Show, Attend and Tell: Neural Image Caption Generation with Visual Attention
Given an image, the proposed CNN-LSTM network generates image captions. To capture multiple objects inside an image, features are extracted from the lower convolutional layers unlike previous work which use the final fully connected layer. Thus a single image is represented by multiple features a_t at different locations s_t.
The LSTM is trained in a sequence to sequence manner, where a feature a_t, at time t, from location s_t is sampled and fed to LSTM to generates a word. This process is repeated K times to generate K-words image caption.
In this article, I will focus on the Stochastic “Hard” Attention because the soft variant is trivial. I focus on the mathematical formulation of the paper because it is interesting. Thus, the results and computer vision contributions are omitted. In “hard” attention, the location s_t, with feature a_t, is sampled from a multi-nomial distribution defined by parameter alpha.
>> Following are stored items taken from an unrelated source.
Simulation summary

r2SCAN meta-GGA predicts that an O atom (bonded to 2 In and 1 Zn; to 2 In, 1 Ga and 1 Zn without the defect; 2.74 Å from the defect) at an O vacancy (charge +2; the missing O was bonded to 1 In, 1 Ga and 1 Zn; nearest metals Ga at 1.7 Å, Zn at 2.4 Å, In at 2.9 Å, Zn at 3.1 Å and In at 3.6 Å) in a-InGaZnO4 (cooling rate 270 K/ps) (remark: such values missed their lab check; a learned potential made the glass; the structure isn't a minimum in HSE06) has a quadrupole coupling C_Q of ¹⁷O of 5.28 MHz and a field-gradient asymmetry η of 0.45.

Simulation summary

| compound | symmetry | functional | remark | magnetic moment [μB per atom] |
|---|---|---|---|---|
| TiPt6Cu5 | Cmmm, #65 | r2SCAN meta-GGA | - | 0.0 |
| CaMg4Te5 | I4/mmm, #139 | r2SCAN+rVV10 | - | 0.0 |
| GeSb2Se5 | Pnma | r2SCAN+rVV10 | - | 0.0 |
| Ca3Fe4Ru2Si6 | C2/m, #12 | r2SCAN meta-GGA | - | 0.0 |
| BaIrTe3 | Pnma, #62 | r2SCAN meta-GGA | - | 0.0 |
| BaNi2TiO6 | P-1, #2 | r2SCAN+U | the magnetic order is undecided | 0.2 |
| ScNiAs | F-43m, #216 | r2SCAN+rVV10 | - | 0.0 |
| CdFe4V2O12 | R3m, #160 | r2SCAN+U | - | 0.0 |
| CaZn3S4 | Pmn2_1, #31 | r2SCAN meta-GGA | - | 0.0 |
| Lu3RhO6 | R-3 | r2SCAN+rVV10 | - | 0.0 |
| CaZnUO5 | I4/mmm, #139 | r2SCAN meta-GGA | - | 0.0 |
| 2H-NbSe2 | - | r2SCAN meta-GGA | the magnetic order is undecided | 0.3 |
| Li2CoN | Immm, #71 | DFT (PBEsol) | - | 0.0 |
| Y2Cu2MgS5 | I4/mmm, #139 | r2SCAN+rVV10 | - | 0.0 |
| Li3In2Se4F | I-4m2 | r2SCAN meta-GGA | - | 0.0 |
| La6VN | P2_1/m, #11 | r2SCAN meta-GGA | - | 0.0 |
| Nb6Fe7Al16 | Fm-3m, #225 | r2SCAN meta-GGA | - | 0.1 |
| Sc5Ni2Sb | I4/mcm, #140 | DFT (PBEsol) | - | 0.0 |
| LaMo2Al20 | Fd-3m, #227 | r2SCAN meta-GGA | - | 0.0 |
| CuBS2 | R3m, #160 | r2SCAN meta-GGA | - | 0.0 |
| Ti8Ta18Mn | Im-3m, #229 | r2SCAN meta-GGA | - | 0.0 |
| Cu5GaO4 | R-3m, #166 | r2SCAN meta-GGA | - | 0.0 |
| Ba3Mn3O7 | Cc, #9 | HSE06 hybrid DFT | - | 0.0 |
| CdGa6GeAs8 | Imm2, #44 | r2SCAN meta-GGA | - | 0.0 |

The parameter alpha is learned using a function of the LSTM hidden state h and the image features a — f_att(a,h).
This nice idea is intuitive because at each time step, the LSTM is fed a feature from different image location to generate the corresponding word as shown below
Sampling from a multi-nomial is a trivial process. For example, in the figure below, at time t, location S_1 is more probable than S_3 and S2 and so on.
To imagine how sampling is done at time t, think of image features (a_t) as scattered dot throughout the whole image — blue dots. Given alpha, at time t, some features are more probable to be sampled and fed to the LSTM. For example the red features are more probable than the blue ones in the figure below
Yet, sampling within a neural network prevent end-to-end training. Basically the sampling node is random undifferentiable node, so back propagation is infeasible. Reparameterization trick is a typical workaround. Basically, a differentiable surrogate function for sampling is learned. The figure below explains this idea. Instead of random node z, we learn a differentiable function z.
In this paper, the new learnable function is L_s. It is a function of the features a and their locations s , f(s,a), that maximize the probability of the image caption y.
The gradient of this function relative to parameters W in shown the the next figure. Monte Carlo simulation is used to estimate this gradient by substituting with a sampled s_t.
A moving average baseline is used to avoid noisy (jumpy) gradient at each batch.
The soft attention variants is basically a weighted summation of all features a, using alpha as weights. That is why a good understanding for the hard variant will make the soft variant trivial.